CEO | TRUSTe
Privacy breakdowns continue to pop up across a variety markets with the biggest headlines coming from two VC-backed mobile app start-ups, Path and Hipster. Both were called out by independent tech professionals for privacy violations stemming from the unauthorized access of user address books stored on their mobile phones, and both have quickly taken responsibility for the issue. Path has taken the additional step to seek help from privacy experts (in the spirit of full disclosure, Path has talked to TRUSTe regarding our privacy management solutions), while Hipster has elected an alternative approach, calling on their mobile start-up colleagues to jointly craft a privacy pledge for the mobile app ecosystem (see responses from Path and Hipster). While Hipster should be applauded for their efforts to raise visibility of an important problem, and while I appreciate the spirit of the suggestion, it is unlikely to address the core problem simply because the issue of privacy cannot be boiled down to taking a pledge to “do the right thing”. In order to define “the right thing”, one needs to fully understand the intricacies of data flows through the online ecosystem, all the nuances of privacy regulation, and how they might apply to each unique business model.

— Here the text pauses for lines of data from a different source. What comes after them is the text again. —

crystal  symmetry  case  method  remark  result
molybdenum(110) [Im-3m]/Bi2Al4O9(001) [Pbam]  -  -  r2SCAN+rVV10  -  shortest interatomic distance across the interface 2.10 Å; potential step due to the interface dipole 1.22 eV
Cu3AsS4(110) [Pmn2_1]/tin dioxide (100) [P4_2/mnm]  -  -  r2SCAN+rVV10  -  ideal work of separation 0.442 J/m²; shortest interatomic distance across the interface 2.04 Å; potential step due to the interface dipole -0.959 eV
bismuth selenide (0001) [R-3m]/barium tungstate (112) [I4_1/a]  -  -  r2SCAN+rVV10  -  ideal work of separation 0.353 J/m²; shortest interatomic distance across the interface 2.86 Å; potential step due to the interface dipole -0.0760 eV
P4/mbm RbAlF4(100) on F-43m CdTe(110)  -  -  r2SCAN+rVV10  -  ideal work of separation 0.235 J/m²; shortest interatomic distance across the interface 2.41 Å; potential step due to the interface dipole -0.474 eV
Ta5Ge3(211) [I4/mcm]/barium tungstate (101) [I4_1/a]  -  -  r2SCAN+rVV10  this method failed a lab check: work of separation  ideal work of separation 1.11 J/m²
platinum(111) [Fm-3m]/Sb2Te2Se(0001) [R-3m]  -  -  r2SCAN+rVV10  -  shortest interatomic distance across the interface 2.55 Å; potential step due to the interface dipole 1.30 eV
molybdenum dioxide (101) [P4_2/mnm]/CaNb2O4(010) [Pbcm]  -  -  r2SCAN+rVV10  this method failed a lab check: work of separation  ideal work of separation 1.28 J/m²
Pt6Si5(001) [P2_1/m]/cadmium sulfide (110) [F-43m]  -  -  r2SCAN+rVV10  -  shortest interatomic distance across the interface 2.15 Å; potential step due to the interface dipole 0.151 eV
R-3m Ba3Nb2O8(0001) on P-3m1 La2O2Se(0001), fit 2  -  -  r2SCAN+rVV10 with HSE06 band edges  -  VBO (film relative to the substrate) -2.79 eV; CBO (film relative to the substrate) 0.135 eV
carbon(110) [Fd-3m]/zirconia(100) [Pca2_1] heterojunction, coincidence cell 4  -  -  r2SCAN+rVV10 with HSE06 band edges  -  VBO (film relative to the substrate) 2.22 eV; CBO (film relative to the substrate) 2.02 eV
Fm-3m Pt(111) on R-3c InBO3(10-14)  -  -  r2SCAN+rVV10  -  shortest interatomic distance across the interface 2.10 Å; potential step due to the interface dipole 0.0163 eV
Im-3m Li(110) on Cmcm NbB(010)  -  -  r2SCAN+rVV10  -  ideal work of separation 2.11 J/m²; shortest interatomic distance across the interface 2.38 Å; ΔΦ (film relative to the substrate) -0.857 eV
magnesium cyanamide (11-20) [R-3m]/tin dioxide (101) [P4_2/mnm], coincidence cell 3  -  -  r2SCAN+rVV10  -  ideal work of separation 1.10 J/m²; shortest interatomic distance across the interface 2.00 Å; potential step due to the interface dipole -1.25 eV
LuFe4Ge2  No. 58  (0 1 0) facet  r2SCAN  -  vacuum work function 3.62 eV
interface between ReRh and a-Al2O3  -  -  r2SCAN  a learned potential made the glass; this method failed a lab check: effective work function on HfO₂  gate electrode EWF 4.63 eV
Rh2Si on AlAs(001)  -  -  r2SCAN with HSE06 band edges  this method failed a lab check: a barrier's change between two contacts on one III–V crystal; this method failed a lab check: a barrier's change between two nitrides or other such compounds on Si or Ge  φBn 0.902 eV; φBp 1.09 eV
I4/mmm In(101) on R-3m Al4C3(0001)  -  -  r2SCAN+rVV10 with HSE06 band edges  this method failed a lab check: a barrier's change between two metals on one substrate  φBn 0.490 eV; φBp 1.65 eV
neodymium antimonide (100) [Fm-3m]/AlInAs2(100) [P-4m2] [zincblende (110)] stack  -  -  r2SCAN+rVV10 with HSE06 band edges  this method failed a lab check: a barrier's change between two metals on one substrate; 4f levels left out  φBn 0.520 eV; φBp 0.878 eV
R-3m KLaO2(10-14) on P63mc InN(10-10), fit 4  -  -  r2SCAN+rVV10 with HSE06 band edges  -  VBO (film relative to the substrate) -0.984 eV; CBO (film relative to the substrate) 3.46 eV
Cmc21 Cs2S3(110) on P-3m1 SnSe2(0001)  -  -  r2SCAN+rVV10  -  ideal work of separation 0.291 J/m²; shortest interatomic distance across the interface 3.47 Å; potential step due to the interface dipole -2.00 eV
I4/mcm SrS2(001) on I-43d Th3P4(100)  -  -  r2SCAN+rVV10 with HSE06 band edges  -  VBO (film relative to the substrate) -0.0274 eV; CBO (film relative to the substrate) 1.80 eV
potassium fluoride (100) [Fm-3m]/yttrium scandate (100) [Pnma]  -  -  r2SCAN+rVV10  -  ideal work of separation 0.689 J/m²; shortest interatomic distance across the interface 2.13 Å; potential step due to the interface dipole -2.67 eV
strontium zirconate (110) [Pm-3m]/titanium dioxide (110) [P4_2/mnm] heterojunction, coincidence cell 2  -  -  r2SCAN+rVV10 with HSE06 band edges  -  VBO (film relative to the substrate) -0.649 eV; CBO (film relative to the substrate) 0.825 eV
Ta2B  I4/mcm  -  r2SCAN  -  bulk modulus 261 GPa
lanthanum oxybromide (001) [P4/nmm]/gallium nitride (110) [F-43m] heterojunction  -  -  r2SCAN+rVV10 with HSE06 band edges  -  VBO (film relative to the substrate) -1.47 eV; CBO (film relative to the substrate) 0.546 eV
P6/mmm AlB2(0001) on F-43m SiGe(110)  -  -  r2SCAN+rVV10  this method failed a lab check: work of separation  ideal work of separation 1.87 J/m²
Pnnm OsSb2(010) on P-4m2 AlInAs2(100) [zincblende (110)]  -  -  r2SCAN+rVV10 with HSE06 band edges  -  VBO (film relative to the substrate) -0.124 eV; CBO (film relative to the substrate) -0.638 eV
gold(111) [Fm-3m]/zinc telluride (110) [F-43m]  -  -  r2SCAN+rVV10  this method failed a lab check: work of separation  ideal work of separation 0.870 J/m²
chalcopyrite cadmium silicon arsenide  -  -  HSE06  -  assured HSE06 hole DOS effective mass 0.29 mₑ
thorium disulfide (001) [Pnma]/calcium tungstate (112) [I4_1/a]  -  -  r2SCAN+rVV10  -  ideal work of separation 1.07 J/m²; shortest interatomic distance across the interface 2.25 Å; potential step due to the interface dipole 0.275 eV
interface between Ni3Cu and a-SiO2  -  -  r2SCAN  a learned potential made the glass  gate electrode EWF 4.24 eV; work function of the separated electrode 4.40 eV; work of separation W_sep without relaxation 0.684 J/m²
titanium disilicide (010) [Fddd]/carbon(100) [Fd-3m]  -  -  r2SCAN+rVV10  this method failed a lab check: work of separation  ideal work of separation 3.31 J/m²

Simulation summary

Q: What does DFT-PBEsol give for a neutral In vacancy in InGaN2 (P-4m2) (32-atom cell, from the pure elements)?
A: The defect formation energy is 5.96 eV.

Q: What does BLYP give for a neutral Sn vacancy in alpha-PbO2-type SnO2 (Pbcn) (48-atom cell, O-rich) (remark: doubtful: it includes the strain energy of another functional's geometry)?
A: The defect formation energy is 6.13 eV.

Q: What does PET-OMAD-S (machine-learned potential) give for a neutral P vacancy in In4PAs3 (Cmm2) (32-atom cell, from the pure elements)?
A: The defect formation energy is 2.18 eV.

Q: What does DFT (r2SCAN) give for a neutral magnesium vacancy (V_{Mg}) (site 1 of 3) in Mg5 O6 Zn1 (#12) (24-atom cell, from the pure elements)?
A: The defect formation energy is 8.87 eV.

Task: estimate the DFT-PBEsol result for a neutral magnesium vacancy (V_{Mg}) in ordered Mg0.25Zn0.75O (#221) (32-atom cell, from the pure elements).
Answer: defect formation energy 7.10 eV

Q: What does DFT-PBEsol give for a neutral tantalum vacancy (V_{Ta}) in Si4 Ta1 Ti3 (#47) (32-atom cell, from the pure elements)?
A: The defect formation energy is 1.28 eV.

Task: estimate the rev-vdW-DF2 result for a neutral sulfur antisite on the phosphorus site (S_{P}) in Mn1 P1 S3 (#12) (30-atom cell, from the pure elements).
Answer: defect formation energy 1.96 eV

Task: estimate the SevenNet-0 (machine-learned potential) result for a neutral chlorine vacancy (V_{Cl}) in Cl2 Cs1 I1 (#166) (32-atom cell, from the pure elements) (remark: doubtful: it relaxed to a cell whose proportions differ from the given one's by over 8%).
Answer: defect formation energy 1.32 eV

Task: estimate the DFT-PBE result for neutral copper at an interstitial site (Cu_{i}) in wurtzite AlAs (36-atom cell, As-rich).
Answer: defect formation energy 1.78 eV

Q: What does WC give for a neutral magnesium antisite on the calcium site (Mg_{Ca}) in C14 CaMg2 (36-atom cell, Mg-rich) (remark: doubtful: it includes the strain energy of another functional's geometry)?
A: The defect formation energy is 0.28 eV.

Task: estimate the MACE-MPA-0 (machine-learned potential) result for a neutral carbon vacancy (V_{C}) in C2 Hf5 N3 (#12) (30-atom cell, from the pure elements).
Answer: defect formation energy 2.01 eV

Q: What does SevenNet-0 (machine-learned potential) give for a neutral O interstitial in Ti5Al2C3 (R-3m) (40-atom cell, from the pure elements)?
A: The defect formation energy is -2.74 eV.

Q: What does LAK give for a neutral Se vacancy (next to 3 Cr) in MoCrS2Se2 (P3m1) (24-atom cell, from the pure elements) (remark: doubtful: it includes the strain energy of another functional's geometry)?
A: The defect formation energy is -1.11 eV.

Task: estimate the DFT-PBE result for a neutral arsenic antisite on the gallium site (As_{Ga}) in ordered In0.75Ga0.25As (#215) (32-atom cell, from the pure elements).
Answer: defect formation energy 1.65 eV

Task: estimate the DFT-PBE result for a neutral copper vacancy (V_{Cu}) (site 1 of 2) in Cl1 Cu3 S3 Te1 (#8) (under +0.5% of biaxial strain in the (11-20) plane, 32-atom cell, from the pure elements).
Answer: defect formation energy 0.49 eV

Q: What does DFT-PBE give for a neutral Be vacancy in alpha-quartz BeF2 (P3121) (27-atom cell, Be-rich)?
A: The defect formation energy is 12.00 eV.

Q: What does PET-OMat-S (machine-learned potential) give for a neutral silicon antisite on the cobalt site (Si_{Co}) (next to 6 Co, 3 Ge and 4 Si) in ordered CoGe0.5Si0.5 (#4) (32-atom cell, from the pure elements)?
A: The defect formation energy is 2.97 eV.

Q: What does optB88-vdW give for a neutral nitrogen vacancy (V_{N}) (next to 2 Ge and 1 Sn) in ordered Sn1.5Ge1.5N4 (#174) (28-atom cell, from the pure elements)?
A: The defect formation energy is 1.39 eV.

Q: What does DFT (r2SCAN) give for a neutral native nickel interstitial (Ni_{i}) in Co1 Ni1 Si8 Ti2 (#65) (24-atom cell, from the pure elements)?
A: The defect formation energy is -0.29 eV.

Q: What does DFT (r2SCAN) give for neutral hydrogen at an interstitial site (H_{i}) in Ge1 Si1 Ti1 (#43) (36-atom cell, from the pure elements)?
A: The defect formation energy is 0.45 eV.

Q: What does DFT (r2SCAN) give for a neutral tungsten antisite on the titanium site (W_{Ti}) (site 1 of 2) in C1 N4 Ti2 W3 (#156) (40-atom cell, from the pure elements) (remark: doubtful: it includes the strain energy of another functional's geometry)?
A: The defect formation energy is 1.80 eV.

Task: estimate the SCAN result for a neutral selenium vacancy (V_{Se}) in Ge1 Se1 (#62) (under +2% of biaxial strain in the (100) plane, 32-atom cell, Se-rich) (remark: doubtful: it includes the strain energy of another functional's geometry).
Answer: defect formation energy 2.49 eV

Task: estimate the PET-OMat-S (machine-learned potential) result for a neutral ruthenium vacancy (V_{Ru}) in Al1 Cu1 Ru1 (#216) (24-atom cell, from the pure elements).
Answer: defect formation energy -1.00 eV

Q: What does PBE+D3(BJ) give for a neutral tellurium antisite on the antimony site (Te_{Sb}) in a sheet of Bi1 Sb1 Te3 (20-atom cell, from the pure elements)?
A: The defect formation energy is 1.04 eV.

Computed values

| Compound | Space group | lab value | Functional | Remark | Result |
|---|---|---|---|---|---|
| Mn2O3 | P2_1/c | Mn2O3 (Pbca): ordered moment = 3.5 μB (for Mn, 2 K, neutron powder diffraction) | r²SCAN | - | largest atomic moment 3.20 μB; magnetisation 0.00 T; lead of parallel spins over the best other order -27.9 meV per magnetic atom |
| CrNa2O3 | Cmc2_1 | - | r2SCAN+U | the magnetic order is undecided | largest atomic moment 1.53 μB; magnetisation 0.29 T; lead of parallel spins over the best other order 0.2 meV per magnetic atom |
| Cd3Ag2Cs3F12 | P1 | - | GGA-PBE | - | largest atomic moment 0.50 μB; magnetisation 0.00 T; lead of parallel spins over the best other order -5 meV per magnetic atom |
| Fe2EuLaO6 | Pmn2_1 | - | r2SCAN+U | - | largest atomic moment 6.00 μB; magnetisation 0.59 T; lead of parallel spins over the best other order -138 meV per magnetic atom |
| NiSrNa2F6 | P2_1/c | - | r²SCAN | the magnetic order is undecided | largest atomic moment 1.72 μB; magnetisation 0.17 T; lead of parallel spins over the best other order 0.0 meV per magnetic atom |
| CrNaS2 | Fd-3m | CrNaS2 (R-3m): ordered moment = 2.48 μB (for Cr, powder neutron diffraction) | r²SCAN | - | largest atomic moment 2.86 μB; magnetisation 0.50 T |
| Mn2NaF6 | Fdd2 | - | r2SCAN+U | - | largest atomic moment 4.14 μB; magnetisation 0.79 T; lead of parallel spins over the best other order 2 meV per magnetic atom |
| Hg13Mn2Li2O3 | P-1 | - | r²SCAN | - | largest atomic moment 3.97 μB; magnetisation 0.00 T; size of the spin polarisation at Fermi level 0.0 %; lead of parallel spins over the best other order -43 meV per magnetic atom |
| La2CoCrO6 | P-1 | - | r2SCAN+U | - | largest atomic moment 2.99 μB; magnetisation 0.69 T |
| TcVCl6 | P-31m | - | r2SCAN+U+rVV10 | - | largest atomic moment 2.49 μB; magnetisation 0.35 T |
| Mn2CuO4 | I4_1/a | - | r2SCAN+U | - | largest atomic moment 3.32 μB; size of the spin polarisation at Fermi level 100 %; lead of parallel spins over the best other order 19.9 meV per magnetic atom |
| gamma-FeTiH2 | Cmmm | - | GGA-PBE | - | largest atomic moment 1.05 μB; magnetisation 0.00 T; size of the spin polarisation at Fermi level 0.0 %; lead of parallel spins over the best other order -40 meV per magnetic atom |
| GaPtMn6 | P-6m2 | - | r²SCAN | - | largest atomic moment 3.89 μB; magnetisation 0.77 T; size of the spin polarisation at Fermi level 23 %; lead of parallel spins over the best other order -108 meV per magnetic atom |
| Ti2NaCl6 | P-31m | - | rev-vdW-DF2 | the magnetic order is undecided | largest atomic moment 1.11 μB; magnetisation 0.17 T; lead of parallel spins over the best other order 0.0 meV per magnetic atom |
| Cs2CrS2F4 | C2/m | - | r2SCAN+rVV10 | - | largest atomic moment 2.23 μB; magnetisation 0.00 T; lead of parallel spins over the best other order -12 meV per magnetic atom |
| VMgO3 | Cmcm | - | GGA-PBE | - | largest atomic moment 0.69 μB; magnetisation 0.00 T; lead of parallel spins over the best other order -1 meV per magnetic atom |
| Li2NiMoO4 | P-1 | - | r2SCAN+U | - | largest atomic moment 1.66 μB; magnetisation 0.00 T; lead of parallel spins over the best other order -56 meV per magnetic atom |
| Ag3Pd3O8 | R-3m | - | r²SCAN | - | largest atomic moment 0.34 μB; magnetisation 0.07 T; size of the spin polarisation at Fermi level 99 %; lead of parallel spins over the best other order 30.4 meV per magnetic atom |
| MnNiCuSi | F-43m | - | r²SCAN | - | largest atomic moment 3.59 μB; magnetisation 0.98 T; size of the spin polarisation at Fermi level 6 %; lead of parallel spins over the best other order 77 meV per magnetic atom |
| CrLi2N2 | P2_1/c | - | r²SCAN | - | largest atomic moment 1.30 μB; magnetisation 0.00 T; lead of parallel spins over the best other order -69.1 meV per magnetic atom |
| TiKF3 | C2/m | - | r2SCAN+U | - | largest atomic moment 1.40 μB; magnetisation 0.00 T; lead of parallel spins over the best other order -6 meV per magnetic atom |
| Na2FeO3 | Cmc21 | - | r2SCAN+U | - | largest atomic moment 3.04 μB; magnetisation 0.00 T; lead of parallel spins over the best other order -14 meV per magnetic atom |
| BiU3N | Pm-3m | - | r2SCAN+rVV10 | - | largest atomic moment 2.24 μB; magnetisation 1.05 T; size of the spin polarisation at Fermi level 43 %; lead of parallel spins over the best other order 49 meV per magnetic atom |
| Al2Pt3Ce | P6/mmm | - | GGA-PBE | - | largest atomic moment 0.87 μB; magnetisation 0.00 T; size of the spin polarisation at Fermi level 0.0 %; lead of parallel spins over the best other order -7 meV per magnetic atom |
| Mn2RbAsS | Cmcm | - | r2SCAN+rVV10 | - | largest atomic moment 3.90 μB; magnetisation 0.00 T; lead of parallel spins over the best other order -496 meV per magnetic atom |
| double perovskite MoCrCa2O6 | - | - | r²SCAN | - | largest atomic moment 2.23 μB; magnetisation 0.21 T; size of the spin polarisation at Fermi level 100 %; lead of parallel spins over the best other order 32.9 meV per magnetic atom |
| Cu2NiO3 | Cccm | - | r²SCAN | - | largest atomic moment 0.58 μB; magnetisation 0.00 T; lead of parallel spins over the best other order -33 meV per magnetic atom |
| MnZn3S4 | I-42m | - | r²SCAN | - | largest atomic moment 4.19 μB; magnetisation 0.00 T; lead of parallel spins over the best other order -6 meV per magnetic atom |
| Fe2BiGdO6 | Pmn2_1 | - | r²SCAN | - | largest atomic moment 6.86 μB; magnetisation 0.70 T; lead of parallel spins over the best other order -186 meV per magnetic atom |
| MnMg2O3 | P2/c | - | HSE | - | largest atomic moment 4.22 μB; magnetisation 0.00 T; lead of parallel spins over the best other order -64 meV per magnetic atom |
| FeLaO3 | I4/mcm | FeLaO3 (orthoferrite (perovskite), Pnma): saturation magnetisation = 0.00829 T (298 K, weak net moment of canted antiferromagnet); FeLaO3 (orthorhombic perovskite, Pnma): ordered moment = 4.6 μB (for Fe) | r2SCAN+U | - | largest atomic moment 3.90 μB; magnetisation 0.00 T; lead of parallel spins over the best other order -266 meV per magnetic atom |
| matlockite-type EuBrF | - | - | r²SCAN | the magnetic order is undecided | largest atomic moment 6.78 μB; magnetisation 1.26 T; lead of parallel spins over the best other order 0.0 meV per magnetic atom |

DFT results

formula & case & functional & remark & result \\
\hline
isolated neutral He–Bi atom pair & energies in the center-of-mass system, classical scattering by the repulsive branch of the lowest state identified & scalar-relativistic CCSD(T) & not checked against measurements & σ$_{m}$ at 100 eV 2.02 Å²; σ$_{m}$ at 300 eV 1.03 Å²; σ$_{m}$ at 1000 eV 0.436 Å²; σ$_{m}$ at 3000 eV 0.172 Å² \\
isolated neutral V–Au atom pair & energies in the center-of-mass system, classical scattering by the repulsive branch of the lowest state identified & scalar-relativistic LDA & not checked against measurements & σ$_{m}$ at 100 eV 4.27 Å²; σ$_{m}$ at 300 eV 2.75 Å²; σ$_{m}$ at 1000 eV 1.57 Å²; σ$_{m}$ at 3000 eV 0.854 Å² \\
isolated neutral B–Bi atom pair & energies in the center-of-mass system, classical scattering by the repulsive branch of the lowest state identified & scalar-relativistic ωB97M-V & not checked against measurements & σ$_{m}$ at 100 eV 2.93 Å²; σ$_{m}$ at 300 eV 1.68 Å²; σ$_{m}$ at 1000 eV 0.813 Å²; σ$_{m}$ at 3000 eV 0.366 Å² \\
isolated neutral Fe–Rh atom pair & energies in the center-of-mass system, classical scattering by the repulsive branch of the lowest state identified & scalar-relativistic CCSD(T) & not checked against measurements; less sure, as one determinant describes the pair poorly & σ$_{m}$ at 100 eV 3.68 Å²; σ$_{m}$ at 300 eV 2.39 Å²; σ$_{m}$ at 1000 eV 1.37 Å²; σ$_{m}$ at 3000 eV 0.738 Å² \\
an isolated pair of neutral Ba and W atoms & lowest electronic state found, classical scattering by the repulsive part of the potential, by centre-of-mass energy & scalar-relativistic MP2 & not checked against measurements; less sure, as one determinant describes the pair poorly & σ$_{m}$ at 100 eV 5.75 Å²; σ$_{m}$ at 300 eV 3.78 Å² \\
isolated neutral S–Ag atom pair & energies in the center-of-mass system, classical scattering by the repulsive branch of the lowest state identified & scalar-relativistic Hartree-Fock & not checked against measurements & σ$_{m}$ at 100 eV 3.80 Å²; σ$_{m}$ at 300 eV 2.36 Å²; σ$_{m}$ at 1000 eV 1.25 Å²; σ$_{m}$ at 3000 eV 0.606 Å² \\
an isolated pair of neutral O and F atoms & lowest electronic state found, classical scattering by the repulsive part of the potential, by centre-of-mass energy & scalar-relativistic CCSD(T) & not checked against measurements; the basis may hold a barely bound electron too tightly & σ$_{m}$ at 100 eV 1.33 Å²; σ$_{m}$ at 300 eV 0.751 Å²; σ$_{m}$ at 1000 eV 0.324 Å²; σ$_{m}$ at 3000 eV 0.114 Å² \\
isolated neutral Cd–Ir atom pair & energies in the center-of-mass system, classical scattering by the repulsive branch of the lowest state identified & scalar-relativistic LDA & not checked against measurements & σ$_{m}$ at 100 eV 5.40 Å²; σ$_{m}$ at 300 eV 3.55 Å²; σ$_{m}$ at 1000 eV 2.07 Å²; σ$_{m}$ at 3000 eV 1.18 Å² \\
isolated neutral Cu–Hf atom pair & energies in the center-of-mass system, classical scattering by the repulsive branch of the lowest state identified & scalar-relativistic MP2 & not checked against measurements; less sure, as one determinant describes the pair poorly & σ$_{m}$ at 100 eV 4.06 Å²; σ$_{m}$ at 300 eV 2.66 Å² \\
an isolated pair of neutral He and V atoms & lowest electronic state found, classical scattering by the repulsive part of the potential, by centre-of-mass energy & scalar-relativistic r2SCAN & not checked against measurements & σ$_{m}$ at 100 eV 1.23 Å²; σ$_{m}$ at 300 eV 0.574 Å²; σ$_{m}$ at 1000 eV 0.218 Å²; σ$_{m}$ at 3000 eV 0.0699 Å² \\
an isolated pair of neutral Ag and I atoms & lowest electronic state found, classical scattering by the repulsive part of the potential, by centre-of-mass energy & scalar-relativistic CCSD(T) & not checked against measurements; less sure, as one determinant describes the pair poorly & σ$_{m}$ at 300 eV 3.57 Å² \\
isolated neutral Si–La atom pair & energies in the center-of-mass system, classical scattering by the repulsive branch of the lowest state identified & scalar-relativistic Hartree-Fock & not checked against measurements & σ$_{m}$ at 100 eV 4.69 Å²; σ$_{m}$ at 300 eV 2.67 Å²; σ$_{m}$ at 1000 eV 1.29 Å²; σ$_{m}$ at 3000 eV 0.611 Å² \\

Privacy management is becoming increasingly complex due to the emergence of new compliance requirements, advancements in targeting capabilities, and supporting technology required to monitor and manage data privacy. 2011 saw a record number of FTC privacy cases, legislative proposals, and media coverage into online privacy. End-user concern was also at high levels – with 90 percent of consumers indicating they were concerned about their privacy online; and 88 percent of consumers indicating they would avoid doing business with companies they did not believe were protecting their privacy online.